Perhaps Wadsworth's call for Christian mastery and thoughtful violence responded to the long history of brutality in the colony.
Neither church nor academy moderated the horrors of slavery. A “negro woman was burned to death,” the Reverend Increase Mather had written in his diary in September 1681, adding that this was the first “such death in New England.”
33

It was not the last. On Thursday afternoon, September 18, 1755, Phillis and Mark (Codman) were dragged on a sled through Cambridge to the commons just outside the gates of Harvard College. Drs. William Kneeland and William Foster, both Harvard graduates, testified against them during their trial for the murder of Captain John Codman of Charlestown. Before they decided to kill their owner, the two slaves had set fire to his workhouse. Enslaved people in Boston apparently knew of a successful poisoning, which they used as a model. It was a conspiracy of several slaves. Robin (Vassall), owned by Dr. William Clark of Boston, stole arsenic from his master's apothecary for the Codman slaves. Some accused black people were sold out of the colony, but the court sentenced Phillis and Mark to death. “A terrible spectacle in Cambridge,” Professor John Winthrop exclaimed after watching the executions with students and other faculty. “Mark, a fellow about 30, was hanged; & Phillis, an old creature,
was burnt to death
.” Winthrop was Hollis Professor of Mathematics and twice declined the presidency of the college. The authorities suspended Mark's corpse in chains at the Charlestown commons, where it remained for decades, long enough to serve as a landmark for Paul Revere during his midnight ride. This was not the first execution that the sophomore Edward Brooks—the father of Peter Chardon Brooks—had witnessed. During his freshman year, he saw William Welsh hanged for killing Darby O'Brien in a fight on the Boston wharfs. Westborough minister and Harvard graduate Ebenezer Parkman scornfully recorded the events in his diary: “Another barbarous Murder is Committed, and by another Irishman.”

● Exercise directions
According to the passage on executions in colonial Massachusetts, from whose apothecary did Robin (Vassall) steal the arsenic?

● Data records
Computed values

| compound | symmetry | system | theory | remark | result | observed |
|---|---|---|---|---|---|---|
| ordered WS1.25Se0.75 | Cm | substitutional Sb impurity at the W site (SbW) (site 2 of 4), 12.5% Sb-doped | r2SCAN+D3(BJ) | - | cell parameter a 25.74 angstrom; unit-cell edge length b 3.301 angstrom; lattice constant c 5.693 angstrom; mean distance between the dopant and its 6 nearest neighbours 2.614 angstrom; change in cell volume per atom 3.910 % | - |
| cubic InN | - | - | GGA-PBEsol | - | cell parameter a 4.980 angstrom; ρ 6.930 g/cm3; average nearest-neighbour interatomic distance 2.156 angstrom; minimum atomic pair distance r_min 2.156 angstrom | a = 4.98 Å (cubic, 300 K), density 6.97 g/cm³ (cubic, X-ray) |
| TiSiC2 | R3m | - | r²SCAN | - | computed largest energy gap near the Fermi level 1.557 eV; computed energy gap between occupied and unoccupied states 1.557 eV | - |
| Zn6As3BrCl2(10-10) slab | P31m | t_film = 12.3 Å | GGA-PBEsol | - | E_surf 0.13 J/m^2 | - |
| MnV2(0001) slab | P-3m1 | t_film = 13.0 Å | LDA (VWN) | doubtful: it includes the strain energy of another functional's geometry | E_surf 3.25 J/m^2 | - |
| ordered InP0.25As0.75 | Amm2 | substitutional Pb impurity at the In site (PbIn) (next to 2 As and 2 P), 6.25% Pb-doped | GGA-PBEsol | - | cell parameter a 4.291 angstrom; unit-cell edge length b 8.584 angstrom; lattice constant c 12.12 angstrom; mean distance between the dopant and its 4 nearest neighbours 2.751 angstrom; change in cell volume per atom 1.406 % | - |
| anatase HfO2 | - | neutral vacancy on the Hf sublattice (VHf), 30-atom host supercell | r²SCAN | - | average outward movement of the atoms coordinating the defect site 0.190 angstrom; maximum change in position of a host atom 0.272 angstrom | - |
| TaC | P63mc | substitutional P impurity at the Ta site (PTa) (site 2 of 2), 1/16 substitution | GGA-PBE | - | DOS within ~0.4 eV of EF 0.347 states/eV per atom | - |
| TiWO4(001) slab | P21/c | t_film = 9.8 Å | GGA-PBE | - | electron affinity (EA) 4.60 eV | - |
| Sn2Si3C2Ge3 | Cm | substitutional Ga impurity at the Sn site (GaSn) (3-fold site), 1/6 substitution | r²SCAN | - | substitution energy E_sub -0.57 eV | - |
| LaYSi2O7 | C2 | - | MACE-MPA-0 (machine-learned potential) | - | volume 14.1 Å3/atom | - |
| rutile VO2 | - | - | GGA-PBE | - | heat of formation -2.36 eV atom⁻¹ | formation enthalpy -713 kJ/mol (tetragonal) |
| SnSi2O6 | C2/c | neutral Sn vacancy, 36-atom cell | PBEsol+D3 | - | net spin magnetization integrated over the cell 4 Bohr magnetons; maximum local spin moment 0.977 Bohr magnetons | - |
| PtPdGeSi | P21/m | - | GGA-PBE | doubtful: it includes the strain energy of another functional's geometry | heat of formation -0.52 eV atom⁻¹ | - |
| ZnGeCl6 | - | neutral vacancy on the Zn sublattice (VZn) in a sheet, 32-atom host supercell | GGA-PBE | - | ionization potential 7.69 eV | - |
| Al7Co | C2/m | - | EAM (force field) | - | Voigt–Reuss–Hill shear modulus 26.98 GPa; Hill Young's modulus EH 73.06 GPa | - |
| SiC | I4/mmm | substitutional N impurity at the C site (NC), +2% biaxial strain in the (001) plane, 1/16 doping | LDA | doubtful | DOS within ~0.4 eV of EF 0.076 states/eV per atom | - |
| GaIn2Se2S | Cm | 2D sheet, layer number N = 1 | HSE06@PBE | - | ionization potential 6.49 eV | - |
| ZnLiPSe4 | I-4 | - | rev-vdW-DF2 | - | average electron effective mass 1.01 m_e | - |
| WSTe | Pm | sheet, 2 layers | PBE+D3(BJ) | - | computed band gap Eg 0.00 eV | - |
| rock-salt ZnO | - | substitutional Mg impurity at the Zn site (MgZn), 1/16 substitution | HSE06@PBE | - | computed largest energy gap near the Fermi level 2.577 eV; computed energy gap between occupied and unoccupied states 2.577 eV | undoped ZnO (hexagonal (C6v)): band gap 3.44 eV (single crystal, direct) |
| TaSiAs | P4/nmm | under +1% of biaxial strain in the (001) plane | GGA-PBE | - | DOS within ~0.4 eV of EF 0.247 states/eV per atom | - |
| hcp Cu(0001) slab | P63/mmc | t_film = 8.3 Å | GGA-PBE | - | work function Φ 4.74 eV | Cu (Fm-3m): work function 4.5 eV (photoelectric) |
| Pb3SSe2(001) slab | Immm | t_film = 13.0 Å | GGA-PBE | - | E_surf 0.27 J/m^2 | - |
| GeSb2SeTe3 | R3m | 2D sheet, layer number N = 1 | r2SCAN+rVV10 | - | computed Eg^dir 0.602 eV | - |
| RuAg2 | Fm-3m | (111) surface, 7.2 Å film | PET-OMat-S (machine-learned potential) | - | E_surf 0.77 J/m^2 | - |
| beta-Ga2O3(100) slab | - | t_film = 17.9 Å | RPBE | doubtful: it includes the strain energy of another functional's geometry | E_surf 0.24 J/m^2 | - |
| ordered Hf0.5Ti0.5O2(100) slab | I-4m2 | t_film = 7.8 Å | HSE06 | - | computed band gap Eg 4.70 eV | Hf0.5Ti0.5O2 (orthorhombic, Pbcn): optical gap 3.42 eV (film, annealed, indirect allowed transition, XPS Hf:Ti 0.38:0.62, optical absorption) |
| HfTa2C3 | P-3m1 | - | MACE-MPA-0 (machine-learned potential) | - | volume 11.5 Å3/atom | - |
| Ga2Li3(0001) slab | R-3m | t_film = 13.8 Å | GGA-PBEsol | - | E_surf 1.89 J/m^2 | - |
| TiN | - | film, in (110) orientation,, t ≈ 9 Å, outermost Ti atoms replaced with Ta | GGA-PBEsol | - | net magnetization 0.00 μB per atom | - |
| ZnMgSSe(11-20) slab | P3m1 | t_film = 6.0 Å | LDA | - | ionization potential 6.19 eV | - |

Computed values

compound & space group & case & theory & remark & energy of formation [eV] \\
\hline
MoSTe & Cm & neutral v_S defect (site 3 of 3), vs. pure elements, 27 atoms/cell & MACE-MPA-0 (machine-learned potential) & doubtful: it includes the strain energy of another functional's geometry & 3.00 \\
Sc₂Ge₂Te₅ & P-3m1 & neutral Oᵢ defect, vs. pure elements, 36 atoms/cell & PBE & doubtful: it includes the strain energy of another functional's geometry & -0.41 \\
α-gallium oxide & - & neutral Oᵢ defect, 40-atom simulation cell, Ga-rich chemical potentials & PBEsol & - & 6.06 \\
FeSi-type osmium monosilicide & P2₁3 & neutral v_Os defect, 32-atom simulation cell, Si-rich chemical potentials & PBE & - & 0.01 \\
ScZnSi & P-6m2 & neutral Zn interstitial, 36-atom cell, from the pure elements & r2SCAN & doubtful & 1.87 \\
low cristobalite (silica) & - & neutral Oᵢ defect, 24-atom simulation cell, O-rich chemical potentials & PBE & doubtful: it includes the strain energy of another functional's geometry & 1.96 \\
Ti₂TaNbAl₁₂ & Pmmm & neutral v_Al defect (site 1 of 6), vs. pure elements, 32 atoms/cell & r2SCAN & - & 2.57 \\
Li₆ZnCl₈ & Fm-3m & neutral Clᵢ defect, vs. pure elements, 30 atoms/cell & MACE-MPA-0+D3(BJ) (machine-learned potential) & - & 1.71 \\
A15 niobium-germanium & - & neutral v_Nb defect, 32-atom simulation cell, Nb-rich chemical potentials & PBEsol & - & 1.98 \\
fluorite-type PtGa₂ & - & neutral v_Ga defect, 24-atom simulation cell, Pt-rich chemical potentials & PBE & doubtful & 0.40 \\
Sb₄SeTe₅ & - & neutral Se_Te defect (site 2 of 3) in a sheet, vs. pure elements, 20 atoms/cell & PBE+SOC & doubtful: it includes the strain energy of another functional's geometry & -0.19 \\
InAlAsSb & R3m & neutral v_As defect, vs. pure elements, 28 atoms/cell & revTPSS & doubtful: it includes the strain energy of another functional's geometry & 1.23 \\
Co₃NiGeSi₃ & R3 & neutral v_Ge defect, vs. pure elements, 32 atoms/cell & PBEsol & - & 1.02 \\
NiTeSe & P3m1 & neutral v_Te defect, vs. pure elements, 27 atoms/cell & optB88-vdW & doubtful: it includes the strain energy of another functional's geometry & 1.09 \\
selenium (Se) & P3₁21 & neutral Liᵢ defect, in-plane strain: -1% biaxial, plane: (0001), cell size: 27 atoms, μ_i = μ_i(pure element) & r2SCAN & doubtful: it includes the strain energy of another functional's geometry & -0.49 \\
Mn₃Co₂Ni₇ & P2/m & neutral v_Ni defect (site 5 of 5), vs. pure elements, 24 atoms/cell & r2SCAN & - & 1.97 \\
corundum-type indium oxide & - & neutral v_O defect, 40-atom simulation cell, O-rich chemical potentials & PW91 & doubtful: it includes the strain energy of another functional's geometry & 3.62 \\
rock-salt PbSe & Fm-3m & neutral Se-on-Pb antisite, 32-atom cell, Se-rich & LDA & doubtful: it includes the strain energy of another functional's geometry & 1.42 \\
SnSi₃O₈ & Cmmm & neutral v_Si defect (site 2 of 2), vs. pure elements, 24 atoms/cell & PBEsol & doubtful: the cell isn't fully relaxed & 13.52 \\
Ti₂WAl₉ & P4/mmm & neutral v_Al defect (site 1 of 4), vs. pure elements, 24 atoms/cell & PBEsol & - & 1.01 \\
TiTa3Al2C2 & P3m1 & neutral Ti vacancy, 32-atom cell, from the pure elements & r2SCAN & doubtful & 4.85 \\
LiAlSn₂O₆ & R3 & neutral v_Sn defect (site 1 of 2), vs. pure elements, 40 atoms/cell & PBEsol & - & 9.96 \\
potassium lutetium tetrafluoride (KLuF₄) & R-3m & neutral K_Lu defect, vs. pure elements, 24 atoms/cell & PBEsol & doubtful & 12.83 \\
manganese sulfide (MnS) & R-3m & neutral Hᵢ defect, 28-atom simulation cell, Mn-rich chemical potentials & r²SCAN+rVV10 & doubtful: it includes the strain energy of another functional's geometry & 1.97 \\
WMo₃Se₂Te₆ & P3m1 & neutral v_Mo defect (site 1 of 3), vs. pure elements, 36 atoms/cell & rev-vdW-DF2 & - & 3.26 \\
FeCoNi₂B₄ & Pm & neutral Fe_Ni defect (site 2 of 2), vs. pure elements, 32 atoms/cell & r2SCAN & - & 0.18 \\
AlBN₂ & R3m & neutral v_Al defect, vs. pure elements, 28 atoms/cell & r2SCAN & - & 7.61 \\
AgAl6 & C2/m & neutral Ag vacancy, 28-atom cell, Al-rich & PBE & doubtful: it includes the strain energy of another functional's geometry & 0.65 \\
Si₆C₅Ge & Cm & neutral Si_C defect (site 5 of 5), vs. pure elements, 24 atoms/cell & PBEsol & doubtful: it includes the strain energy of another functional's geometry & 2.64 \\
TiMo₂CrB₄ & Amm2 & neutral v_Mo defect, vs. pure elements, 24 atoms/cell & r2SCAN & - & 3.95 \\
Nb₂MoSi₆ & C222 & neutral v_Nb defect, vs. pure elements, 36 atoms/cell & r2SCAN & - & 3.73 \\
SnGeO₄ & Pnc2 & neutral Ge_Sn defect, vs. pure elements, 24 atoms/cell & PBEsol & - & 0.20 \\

● Answer space
He stole it from the apothecary of his master, Dr. William Clark of Boston.